The Brookings Institution has chosen Charleston to participate in an export initiative that will provide an export plan specific to the Lowcountry’s products and businesses. The organization will work with World Trade Center Charleston on the project.
Published Oct. 8, 2012
The Brookings Institution chose Charleston and seven other communities to participate in an initiative that will develop export plans focused on each region’s assets, officials announced today.
The Brookings Institution will work with World Trade Center Charleston, which will prepare an export market assessment, an export strategy, implementation plan and policy memo within nine months.
“Exporting has always been an important part of South Carolina’s economy, so it’s exciting to see Charleston chosen as one of the eight communities by Brookings for this export initiative,” said Bobby Hitt, secretary of the S.C. Department of Commerce, in a news release. “This project will serve as a catalyst in identifying Charleston-area firms that are ready to sell their products around the globe.”
In Charleston, 19,000 jobs are tied to exporting, and aircraft products and parts were the largest transportation equipment exported in 2010, according to the Brookings Institution; the Charleston metro area ranks eighth nationally for growth in export values.
The Brookings Institution also chose San Antonio; Chicago; Columbus, Ohio; Louisville-Lexington, Ky.; San Diego; Des Moines, Iowa; and Tampa Bay, Fla.

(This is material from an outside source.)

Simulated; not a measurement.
{"formula": "Ba2GaAsO", "space_group": "P2_1/m", "property": "orbital make-up of the electronic states", "method": {"name": "r²SCAN+rVV10, with Löwdin's projections of the states", "program": "our DFT code", "known_error": "In our tests on 61 crystals, our DFT code and VASP agreed within 0.05 eV on a centre and 1 point on a share nine times in ten, but another choice of orbitals often changes a share by 10 to 60% of itself, and typically moves a centre by 0.1 eV, or by 0.3 for an early metal's d and 0.7 for a metal's p."}, "notes": ["Our DFT code projects the states on free atoms' orbitals, made orthogonal by Löwdin's method, and our own script averages over energy, so counts and shares are approximate.", "A shell's centre is the mean energy of the middle 80% of its filled states, over all its element's atoms, and its marks are the means around their 10% and 90% points. Its count includes its share of the bonds, so a formally empty shell has one too.", "What a shell has below the lowest energy that is counted, as in the 2s bands of N, O and F, is left out, so its count can be short.", "Energies are from the valence-band top, and states are counted down to −12 eV, or −17 for Ba 5p, Ga 4s and As 4s. A shell may have gaps between its marks, so its centre is a mean and needn't be a level. Weight in a distant band can pull a mark far out, and the centre too.", "The shares of the highest filled and the lowest empty state are means over any states that are degenerate with them. Those within 0.3 eV can differ, since a flatter band nearby can outweigh that state.", "The rest of the states lies in shells that aren't named, such as most elements' outer s, or in no orbital, as between the atoms. Most metals' empty p shells aren't projected on, so their neighbours' counts and shares take in part of that weight.", "The empty d shell of Ba is projected on for the shares, and not for the counts.", "The d shell of Ba is wide enough to take in part of the neighbours' states, so its weight in the filled states can be too high.", "These states are calculated without spin–orbit coupling, which would split Ba 5p."], "caution": "The crystal's structure or ground state is in some doubt; see the notes after the results.", "structure": {"cell": {"a": 6.519, "b": 4.44, "c": 9.445, "beta": 100.71}, "sites": [["Ba", "2e", 0.1923, 0.25, 0.401], ["Ba", "2e", 0.6995, 0.25, 0.9379], ["Ga", "2e", 0.6692, 0.25, 0.3177], ["As", "2e", 0.1481, 0.25, 0.7795], ["O", "2e", 0.4045, 0.25, 0.1934]], "relaxed_in": "r²SCAN+rVV10", "starting_structure": "a calculated one from the Alexandria database"}, "values": {"filled_shells": {"Ba 5p": {"electrons_per_atom": 5.9, "centre_eV": -13.54, "lower_mark_eV": -14.0, "upper_mark_eV": -12.7}, "Ga 4s": {"electrons_per_atom": 1.4, "centre_eV": -5.16, "lower_mark_eV": -8.2, "upper_mark_eV": -0.9}, "Ga 4p": {"electrons_per_atom": 1.7, "centre_eV": -2.56, "lower_mark_eV": -7.2, "upper_mark_eV": -0.7}, "As 4s": {"electrons_per_atom": 1.7, "centre_eV": -10.16, "lower_mark_eV": -11.0, "upper_mark_eV": -7.9}, "As 4p": {"electrons_per_atom": 4.3, "centre_eV": -1.92, "lower_mark_eV": -4.1, "upper_mark_eV": -0.8}, "O 2p": {"electrons_per_atom": 5.1, "centre_eV": -4.0, "lower_mark_eV": -5.9, "upper_mark_eV": -2.7}}, "shares_within_0.3_eV_of_the_valence_band_top_percent": {"As 4p": 43, "Ba 5d": 18, "Ga 4p": 14, "Ga 4s": 11, "O 2p": 5, "As 4s": 1, "the rest": 8}, "shares_within_0.3_eV_of_the_conduction_band_bottom_percent": {"Ba 5d": 38, "Ga 4p": 26, "As 4p": 11, "As 4s": 7, "Ga 4s": 5, "O 2p": 3, "the rest": 11}, "shares_of_the_highest_filled_state_percent": {"As 4p": 46, "Ga 4s": 15, "Ga 4p": 12, "Ba 5d": 11, "O 2p": 7, "As 4s": 1, "the rest": 8}, "shares_of_the_lowest_empty_state_percent": {"Ba 5d": 40, "Ga 4p": 29, "As 4s": 8, "As 4p": 4, "Ga 4s": 3, "O 2p": 3, "the rest": 13}}, "ground_state": {"method": "r²SCAN+rVV10", "program": "our DFT code", "energy_above_hull_meV_per_atom": 67, "magnetic_order": "none"}, "notes_on_the_results": {"notes": ["The highest energy at which Ba 5p holds most of the states is −12.93 eV, and the next band begins 2.40 eV above that.", "The remaining notes are on the crystal's structure and ground state.", "In r²SCAN+rVV10, a gap as narrow as this crystal's is often half the real one, or less."]}, "run_times": {"this_property": ["Our DFT code, r²SCAN+rVV10 single point with density of states, 2 runs (10 atoms, 140 k-points, 702-point k-mesh for the density of states): 38 to 43 s each on 16 vCPUs (AMD EPYC).", "Of these, the runs added for the analysis of the shells (methods run: r²SCAN+rVV10) used 10 vCPU-minutes.", "Of these, the runs added for the analysis of the band edges (methods run: r²SCAN+rVV10) used 11 vCPU-minutes.", "A calculation may also rest on runs that weren't added for it."]}}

Charleston’s selection is the second time the Brookings Institution has highlighted the Lowcountry this year. In May, it released a report ranking the Charleston-North Charleston-Summerville metro area first nationally in manufacturing job growth from 2010 through 2011.
Manufacturing jobs grew by 14.4% in the Lowcountry; nationally, manufacturing jobs grew by 2.7% for the same period. The metro area also outpaced the national average for the number of employees per plant. Local plants employ about 80.5 people per plant versus the national average of 39.9, according to 2009 figures.